The family – David Bulmahn, Ronald Bulmahn and Janet Bulmahn – filed a challenge in Allen Superior Court last week to the proposed 140-foot-high recycling plant planned by the United Kingdom-based company Exurban at Adams Center and Paulding roads.

They are essentially calling for a judicial review and believe the approval of the facility needs to be reversed.

Exurban previously promised to create roughly 200 jobs paying between $50,000 and $70,000 a year with the $300 million facility on 76-acres of Adams Township Industrial Park property on the northeast corner of Paulding and Adams Center roads.

The Bulmahn’s farm sits across Paulding Road from the proposed plant, and the family claims it will reduce the value of the farm – which the family has used for 150 years – by at least 30 percent, according to court documents.

At the heart of the Bulmahn’s challenge is what exactly constitutes a “recycling plant” deemed by the city’s zoning laws.

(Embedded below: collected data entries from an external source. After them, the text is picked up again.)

Computed values

At the r2SCAN+rVV10 level, Ca substituting for Ti in LiNbO3-type ZnTiO3 (space group R3c) (1 in 8) shows a substitution energy of 6.04 eV. At the r2SCAN+rVV10 level, cubic Ni₂SnS₄ (space group No. 227) shows a density of states within about 0.4 eV of the Fermi level of 0.737 states/eV per atom. At the r2SCAN+rVV10 level, tetragonal Ta₃Nb₄Fe (space group No. 123) shows a density of states within about 0.4 eV of the Fermi level of 1.102 states/eV per atom, a spin polarisation near the Fermi level of 0.27 % and a largest spin moment on one atom of 2.093 μB. According to MS1, a neutral Li antisite on the Cu site (Li_Cu) in orthorhombic KLiCu₂Cl₄ (space group No. 23) (32-atom supercell, elemental reference states) (remark: doubtful: it includes the strain energy of another functional's geometry) has a formation energy of -2.56 eV. At the MACE-MPA-0 (machine-learned potential) level, a neutral vacancy on the O sublattice (V_O) (site 1 of 4) in monoclinic NaAuS₂O₈ (space group No. 14) (48-atom supercell, elemental reference states) shows a formation energy of 2.21 eV. According to r²SCAN, orthorhombic Ta₅Ru(0 1 0) (space group No. 65) (13.7-Å-thick slab) has a work function of 4.76 eV. At the HSE06 level, substitutional Li on the Al site (Li_Al) (next to 1 C and 3 N) in rhombohedral Al₈C₃N₄ (space group No. 166) (1-in-24 replacement) shows a density of states within about 0.4 eV of the Fermi level of 0.102 states/eV per atom. According to HSE12s, BaRh6Si4 (space group P-6m2) has a density of states within about 0.4 eV of the Fermi level of 0.265 states/eV per atom. According to HSE06, the (10-10) surface of Be2Re (space group P63/mmc) (11.3 Å film) (remark: doubtful: it includes the strain energy of another functional's geometry) has a surface energy of 4.01 J/m². According to PBEsol, rhombohedral Mn₂Cr₃AlSe₈ (space group No. 166) has a largest spin moment on one atom of 4.115 μB. According to PBEsol+DMFT, a thin (10-10)-oriented layer of Mg₂Co₃Ga (film thickness ~8 Å, plane indexed on the ordered lattice) has a calculated band gap of 0.00 eV. At the HSE06 level, a neutral vacancy on the Mn sublattice (V_Mn) (site 2 of 2) in triclinic LiMnPO₅ (space group No. 2) (32-atom supercell, elemental reference states) (remark: doubtful) shows a formation energy of 10.86 eV. According to HSE06, Cl substituting for Se (site 2 of 3) in Rb2Sb2SSe3 (space group P1) (1 in 12) has a calculated widest gap near the Fermi level of 1.450 eV, a calculated gap between filled and empty levels of 1.450 eV, a net spin moment of the cell of 1 μB and a largest spin moment on one atom of 0.312 μB. According to HSE06, hexagonal perovskite Ba₅Nb₄O₁₅ has a formation energy of -3.09 eV per atom. According to r2SCAN+D3(BJ), a neutral O interstitial in KCdN3O6 (space group R3) (33-atom cell, from the pure elements) has a formation energy of -0.22 eV. At the r2SCAN+D3(BJ) level, tetragonal Al₂PSb (space group No. 122) shows a formation energy of -0.44 eV per atom. According to HSE06, substitutional Zr on the vanadium site (Zr_V) (site 2 of 2) in hexagonal V₄InC₂Sb (space group No. 187) (1-in-16 replacement) has a substitution energy of -0.45 eV. According to HSE06, monoclinic BaYCuSe₃(0 1 0) (space group No. 11) (8.2-Å-thick slab) has an ionization energy of 5.31 eV. According to PBEsol, orthorhombic InAlGa₆Sb₈ (space group No. 42) (pair in the far arrangement) has an interaction energy of the pair (negative for attraction) of -0.009 eV. At the HSE06+D3(BJ) level, substitutional P on the S site (P_S) (site 3 of 5) in triclinic Zr₃Ti₂S₁₀ (space group No. 2) (1-in-20 replacement) shows a calculated widest gap near the Fermi level of 0.714 eV and a calculated gap between filled and empty levels of 0.000 eV. According to r2SCAN+SOC, trigonal Ti₃WAl₂C₂(11-20) (space group No. 156) (7.5-Å-thick slab) (remark: doubtful: it includes the strain energy of another functional's geometry) has a surface energy of 2.67 J/m². According to PBEsol, monoclinic Co₃Ir₃Cu₂Al₆ (space group No. 6) has a volume of 13.1 Å³ per atom. According to PET-MAD-S 1.6 (machine-learned potential), a neutral vacancy on the Rh sublattice (V_Rh) (next to 8 Rh and 4 Sn) in tetragonal WRh₆Sn (space group No. 123) (32-atom supercell, elemental reference states) has a formation energy of 1.61 eV. According to PBEsol, tetragonal HfFeGe(0 0 1) (space group No. 129) (18.7-Å-thick slab) has a density of states within about 0.2 eV of the Fermi level of 0.494 states/eV per atom.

Calculated properties

| Formula | Space group | System | Method | Remark | Result | measured |
|---|---|---|---|---|---|---|
| In2ScYN4 | Fmmm, no. 69 | - | PBE | - | density 6.629 g/cc; mean distance to the closest neighbouring atom 2.321 angstrom; unit-cell edge length a 6.664 angstrom; lattice parameter b 9.543 angstrom; cell parameter along the c axis 13.22 angstrom | - |
| HfTiO4 | R-3m | - | GW (G₀W₀@PBE) | - | theoretical E_gap 2.91 eV | HfTiO4 (orthorhombic, Pbcn): optical gap 3.42 eV (nanostructure, nanocrystalline sputtered film, allowed indirect transition, optical transmission) |
| AgCd2GaS4 | Pmn21 | - | PBEsol | - | conduction-band effective mass 0.13 m_0 | - |
| MnInO2 | Pna2_1, no. 33 | - | r²SCAN | - | total magnetic moment per atom 0.00 μ_B/atom | - |
| In2Sc5N7 | C2/m, no. 12 | - | PW91 | doubtful | hole effective mass m_h* harmonically averaged over directions 0.660 m_0 | - |
| ordered W0.25Mo0.75S2 | Pmm2, no. 25 | +0.8% biaxial strain in the (001) plane | HSE06@PBE | - | theoretical direct band gap 1.965 eV | - |
| europium(II) oxide | R3m, no. 160 | - | r²SCAN | not the ground state | maximum atom-resolved spin moment 6.435 μB | EuO (rock salt, Fm-3m): ordered moment 6.9 μB (for Eu) |
| Zn2SiGeSb4 | Pc, no. 7 | - | MACE-MPA-0 (machine-learned potential) | - | frequency of the lowest Γ-point optical mode (negative values denote imaginary frequencies) 36.93 1/cm | - |
| Ga2NP | P3m1, no. 156 | - | MACE-MPA-0 (machine-learned potential) | - | incompressibility 67 GPa | - |
| TaHfN2 | P-6m2, no. 187 | - | r²SCAN | - | average volume per atom 11.0 A^3/atom | - |
| CuNaSe | P4/nmm, no. 129 | +2.4% biaxial strain in the (110) plane | PBE | without LO-TO splitting | highest optical phonon frequency at Γ 187 1/cm | - |
| Hg6Si2O7 | C2/m | +1.6% uniaxial strain along [100] | PBE+D3(BJ) | - | unit-cell edge length a 12.12 angstrom; lattice parameter b 7.535 angstrom; cell parameter along the c axis 6.152 angstrom; density 8.794 g/cc; mean distance to the closest neighbouring atom 1.866 angstrom; minimum first-shell distance around Si 1.635 angstrom | Hg6Si2O7 (C2/m): a = 11.725, b = 7.698, c = 5.967 Å (Guinier X-ray powder diffraction, on the paper's own axes); unstrained Hg6Si2O7 (edgarbaileyite, C2/m): density 9.13 g/cm³ (X-ray density) |
| ordered Si0.5Ge0.5 | P3m1, no. 156 | +3.6% biaxial strain in the (0001) plane, other dimensions held | PET-OMAD-S (machine-learned potential) | - | E(ε) − E(0) 30.04 meV atom⁻¹; average in-plane stress (tensile positive) 5.831 GPa | - |
| Li2AuTi | P4/mmm, no. 123 | - | PBE | - | total magnetic moment per atom 0.40 μ_B/atom | - |
| SnHfS3Se | P3m1, no. 156 | - | PBE0@PBE | - | theoretical E_gap 1.86 eV | - |
| L12 Fe3Ni | Pm-3m | - | PBEsol | - | elastic-constant Debye temperature T_D 503.7 K | - |
| Fe2KSe2 | I4/mmm, no. 139 | at 1.5 GPa | PBE | doubtful | theoretical E_gap 0.00 eV | - |
| Co21Pt2B6 | Fm-3m, no. 225 | - | PBEsol | - | electronic DOS in a window of about ±0.4 eV centered on the Fermi energy 1.158 states/eV per atom; spin polarization near the Fermi level -52.99 %; maximum atom-resolved spin moment 1.715 μB | - |
| Sn2NiCu2Ag3 | Amm2, no. 38 | - | LDA | - | theoretical E_gap 0.00 eV | - |
| CuAgCl2 | P3m1, no. 156 | at 2 GPa | HSEsol | - | theoretical direct band gap 1.937 eV | - |
| LaLuO3 | P21/m | - | PBEsol | - | average volume per atom 14.2 A^3/atom | - |
| SnHfSe4 | P4/mmm, no. 123 | at 1 GPa | PW91 | - | electronic DOS in a window of about ±0.2 eV centered on the Fermi energy 0.563 states/eV per atom | - |
| 1T-PdSe2 | P-3m1 | - | rev-vdW-DF2 | - | bulk resistivity × MFP, basal plane 12.88 10⁻¹⁶ Ω m² | - |
| TiSc3N4 | Pm-3m, no. 221 | +2% uniaxial strain along [111] | PBEsol | - | average volume per atom 10.7 A^3/atom | - |
| Ge3Si | P-4m2 | +0.75% uniaxial strain along [100] | PET-OMat-S (machine-learned potential) | - | average volume per atom 23.0 A^3/atom | - |
| WMoTe4 | - | sheet, +1.6% biaxial strain in its plane | r²SCAN | - | mean distance to the closest neighbouring atom 2.738 angstrom; vertical height h between the lowest and highest atoms 3.546 angstrom; minimum first-shell distance around W 2.736 angstrom; maximum distance from W to its first-shell neighbors 2.740 angstrom | - |
| Zn5MgO6 | R3, no. 146 | -1% biaxial strain in the (0001) plane | PBEsol | - | strain component in the direction normal to (0001) 1.016 % | - |
| A15 vanadium-gallium | - | - | r²SCAN | - | ΔH_f -0.22 eV per atom | - |
| hexagonal yttrium orthoaluminate | P6_3/mmc, no. 194 | +1.5% biaxial strain in the (11-20) plane | PBE0@PBE | - | theoretical E_gap 5.88 eV | - |
| ordered Sn0.2Ge0.1Si0.7 | Cm, no. 8 | +1% biaxial strain in the (010) plane | PBE | - | E(ε) − E(0) 2.277 meV atom⁻¹; average in-plane stress (tensile positive) 1.584 GPa | - |
| WZ indium(III) arsenide | - | - | SevenNet-0 (machine-learned potential) | - | frequency of the lowest Γ-point optical mode (negative values denote imaginary frequencies) 43.98 1/cm | - |
| LaSc2N3 | P-3m1 | - | PBEsol | - | average volume per atom 13.2 A^3/atom | - |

In the challenge – which also names the Fort Wayne Plan Commission and the City of Fort Wayne Department of Redevelopment as well as Exurban – the Bulmahns claim the smelting plant does not meet the city’s own code for a recycling center in the designated area where it is supposed to be built.

An attorney representing the Bulmahns wrote in court documents that, according to city code, recyclable materials for a recycling center in that area include things like newspapers, magazines and books.

This, the family’s attorney argues in court documents, does not include metals and materials included in items like cell phones or computers or other industrial products.

The plan for a smelting facility at the corner of Adams Center and Paulding roads.

In the challenge, the attorney writes:

“Mixed Waste Electrical Equipment, Auto Industry waste, General scrap, Industrial waste, and Incinerator Bottom Ash are not recyclable materials that are similar in nature to newspapers, magazines, books, other paper products, glass, and metal cans, and, as set forth below, only items similar to these can be recycled in a permitted ‘Recycling Processing Facility'” in the properly zoned area under the Fort Wayne Board of Zoning Appeals.

In application documents, officials with Exurban wrote that the company plans to take in up to 45,000 metric tons of electronics waste every year. The facility on the southeast side of town is labeled in those documents as a “smelter” and as a “metals refinery.”

The Buhlmans call for an official judicial review accused Exurban of misleading the plan commission in part as to what the company had in store for the facility and that the plan commission erroneously or unlawfully granted approval for the facility back in October, according to court documents.

The attorney for the Buhlmans also accused the plan commission of refusing to take public comments about the proposed facility during a meeting this past August, writing in court documents that “the Plan Commission’s distaste for public input cost it an opportunity to make a correct decision and, ultimately, has forced the Petitioners into the unenviable position of having to bring the instant action.”

A hearing into the matter is scheduled for Jan. 11, and it’s not clear when construction might start on the facility.